Make that far, far away. A solid hour's drive from Chicago. Plenty of time to dread the kind of cheesy, rundown joint a bitter cynic such as myself would expect from "Wild West Town." Neglect. Decay. A few pathetic attractions, run by indifferent teens forced to wear plastic uniforms.
It wasn't. Not close. A big area enclosed by neat wooden buildings. For nine bucks, kids pan for gold in a miner's flume and ride a pony and a small choo-choo train.
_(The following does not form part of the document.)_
Al (P-62m) by HISS (remark: doubtful: differences from other cells or methods may come from unequal k-meshes, smearings or other settings) → density of states within about 0.2 eV of the Fermi level 0.390 states/eV per atom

They are taught to lasso and invited to watch a bullwhip demonstration and a 20-minute Wild West show with gunplay and chases and corny jokes and bad guys tumbling from balconies.
The place had an enormous restaurant where a tired dad could enjoy a beer with his lunch, and a jail cell where the sheriff herds the kiddies into a real old-fashioned lock-up and lets them ponder their imprisonment for a moment before compelling them to sing a song before he lets them out, all with a deft good humor, as if he hadn't done the same thing a dozen times that day, a hundred times that week, and thousands of times over the years.
That wasn't the best part, however. The best part, for me, was the faces of the employees. They were adults. Men. One face after another, deeply tanned, lined, sun baked. Cowboy faces. Grizzled Marlboro men. A long, white mustache. A Clint Eastwood squint. All dressed like real, genuine cowboys. My kids will remember the pony, but I will always be amazed that the guy leading them around looked like he just stepped out of "Rio Bravo."
Enthusiastic, authentic employees couldn't be an accident.
"What we try to do is attract people who have a love of the old West," said Mike Donley, son of the founder, adding that the town has been there 25 years this summer. "We get a lot of retirees looking for something to do. The first thing we try to instill is: We don't pay your salary. Those guys coming through the door do. If those kids go home at night thinking you're camping under the stars, eating beans, then you've done your job. If you haven't, those kids aren't coming back."
So that's the story. My apologies for sharing something positive. I'm sure I'll be my old self again next time. But with my kids clamoring to return and, incredibly, me looking forward to taking them, I couldn't just sit on this. The bulk of August stretches long and hot before us, and more than a few readers must need somewhere to take the kiddies that is worth the drive.